Tuesday, May 26, 2009

EASTWARD HO...























This country is vast, the landscape offering us such a myriad of changes. Today as we left Ogden (quick apology here...Osmonds I realised were not from Ogden, but Provo Utah)..anyway we headed out on the freeway, winding through the hills to find ourselves in an enormous plain. You could see nothing for miles and miles except flat land. And some sort of ‘boxes’ and pipes that dotted the landscape the further east we drove. I think they were for either gas or military pipelines. There were long windbreaks along the sides of the motorways, i think to prevent erosion of the soil, which could possibly be verified as earlier when we stopped at Lyman I saw a pickup go past with a sign for Erosion Prevention. Lyman is a mining town of only 2000 people. The main employment is the mine where they mine for soda ash.
We had lunch there, and chatted to the local cop. He told us about the area and gave the girls both a police badge key ring.
We drove for hours on a long straight road. The number of trucks on the road is massive and constant We also these amazingly long trains. There were three, sometimes four engines and they hauled about 100 carriages, one we lost count at about 130 carriages. Each carriage had a container on it, and on top of that container, was a second container. Huge hauling.
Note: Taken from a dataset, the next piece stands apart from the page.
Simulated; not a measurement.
{"formula": "TlHgPuCl6", "space_group": "P-31c", "property": "orbital make-up of the electronic states", "method": {"name": "r²SCAN+U (U = 1 eV on Pu), with Löwdin's projections of the states", "program": "dft", "known_error": "We haven't tested it with a U on an f shell, and without a U another choice of orbitals often changes a share by 10 to 60% of itself, and typically moves a centre by 0.1 eV, or by 0.3 for an early metal's d and 0.7 for a metal's p."}, "notes": ["The DFT code projects the states on free atoms' orbitals, made orthogonal by Löwdin's method, and our own script averages over energy, so counts and shares are approximate.", "A shell's centre is the mean energy of the middle 80% of its filled states, over all its element's atoms, and its marks are the means around their 10% and 90% points. Its count includes its share of the bonds, so a formally empty shell has one too.", "Energies are from the valence-band top, and states are counted down to −12 eV, or −17 for Tl 6s, Tl 6p, Hg 5d, Pu 6d and Cl 3p. A shell may have gaps between its marks, so its centre is a mean and needn't be a level. Weight in a distant band can pull a mark far out, and the centre too.", "The U lowers the filled states of the shell that it acts on and raises the empty ones, so these figures depend on its size.", "In reality the 5f states of Pu are much changed by spin–orbit coupling and by correlation, which are left out, so their figures are only a rough guide.", "The shares of the highest filled and the lowest empty state are means over any states that are degenerate with them. Those within 0.3 eV can differ, since a flatter band nearby can outweigh that state.", "The rest of the states lies in shells that aren't named, such as most elements' outer s, or in no orbital, as between the atoms. Most metals' empty p shells aren't projected on, so their neighbours' counts and shares take in part of that weight.", "The d shell of Pu is wide enough to take in part of the neighbours' states, so its weight in the filled states can be too high.", "These states are calculated without spin–orbit coupling, which would split Hg 5d and Tl 6p.", "The remaining notes are on the crystal's structure and ground state.", "With spin–orbit coupling a gap in r²SCAN+U is usually too narrow, so it needn't be nearer the real one than the gap without.", "r²SCAN+U can choose the wrong magnetic order, or give one to a crystal that really has none."], "caution": "The crystal's structure or ground state is in some doubt; see the notes after the results.", "values": {"filled_shells": {"Tl 6s": {"electrons_per_atom": 2.0, "centre_eV": -3.61, "lower_mark_eV": -5.0, "upper_mark_eV": -1.2}, "Tl 6p": {"electrons_per_atom": 0.6, "centre_eV": null, "lower_mark_eV": null, "upper_mark_eV": -2.0}, "Hg 5d": {"electrons_per_atom": 10.0, "centre_eV": -6.18, "lower_mark_eV": -6.4, "upper_mark_eV": -4.5}, "Pu 6d": {"electrons_per_atom": 1.7, "centre_eV": null, "lower_mark_eV": null, "upper_mark_eV": -2.3}, "Pu 5f": {"electrons_per_atom": 5.2, "centre_eV": -0.55, "lower_mark_eV": -2.2, "upper_mark_eV": 0.0}, "Cl 3p": {"electrons_per_atom": 5.4, "centre_eV": -2.62, "lower_mark_eV": -4.2, "upper_mark_eV": -1.6}}, "shares_within_0.3_eV_of_the_valence_band_top_percent": {"Pu 5f": 91, "Cl 3p": 8, "the rest": 1}, "shares_within_0.3_eV_of_the_conduction_band_bottom_percent": {"Pu 5f": 74, "Cl 3p": 9, "Pu 6d": 2, "Tl 6p": 1, "the rest": 14}, "shares_of_the_highest_filled_state_percent": {"Pu 5f": 98, "Cl 3p": 2, "the rest": 1}, "shares_of_the_lowest_empty_state_percent": {"Pu 5f": 72, "Cl 3p": 6, "Pu 6d": 3, "Tl 6p": 1, "the rest": 17}, "other_spins_edge_below_the_valence_band_top_eV": 0.88, "other_spins_edge_above_the_conduction_band_bottom_eV": 0.11, "top_and_bottom_have_opposite_spins": false}, "structure": {"cell": {"a": 7.063, "c": 13.705}, "sites": [["Tl", "2b", 0, 0, 0], ["Hg", "2c", "1/3", "2/3", 0.25], ["Pu", "2d", "2/3", "1/3", 0.25], ["Cl", "12i", -0.0055, 0.3653, 0.6378]], "relaxed_in": "r²SCAN+U (U = 1 eV on Pu)", "starting_structure": "a calculated one from the Alexandria database"}, "ground_state": {"method": "r²SCAN+U", "program": "dft", "energy_above_hull_meV_per_atom": 54, "magnetic_order": "ferromagnetic", "kind_of_order_is_decided_in_this_method": false}, "notes_on_the_results": {"notes": ["Part of Tl 6p lies far down, among the s bands, which pull its lower mark down to −14.9 eV, and can pull its centre too, which comes out at −5.30 eV, so neither is given as a value.", "Part of Pu 6d lies far down, among the s bands, which pull its lower mark down to −15.0 eV, and can pull its centre too, which comes out at −5.94 eV, so neither is given as a value.", "The remaining notes are on the crystal's structure and ground state.", "The ground state's moments on plutonium are the spins alone, without the orbital moments that spin–orbit coupling brings. The real moments on plutonium, and their order, may be quite different, or they may vanish.", "The magnetic order is undecided, since the lowest states are too close to rank with confidence. The spins lie 7.1 Å or more apart and hardly couple, so they would be paramagnetic at all but the lowest temperatures.", "An order of the f orbitals strains the crystal by up to 0.3% and shifts atoms by up to 0.03 Å, which is averaged out in the structure that is given.", "The electrons with a U may settle in several states, and this is the lowest that a search found in this cell."]}, "run_times": {"this_property": ["r²SCAN+U single point with density of states (18 atoms, 48 k-points, 324-point k-mesh for the density of states, spin-polarised): 3.9 min on 16 vCPUs (Intel Xeon)."]}}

We’ve stopped at Rawlins for the night after being on the move since 9a.m.
On the plains we had risen about 7000 feet high and at one stage so Neil tells me (i had snoozed for a moment) the road was at least 10 or more miles ahead and it simply disappeared into the horizon. There was also a wind farm. The rocky landscape had nature made turrets of red-brown rock and hillsides that just levelled off completely flat. So different from the towering snow-capped mountains of a few days ago.
Cheyenne tomorrow and then finally into Boulder where we stay for a few days attending Neil’s nephew’s wedding.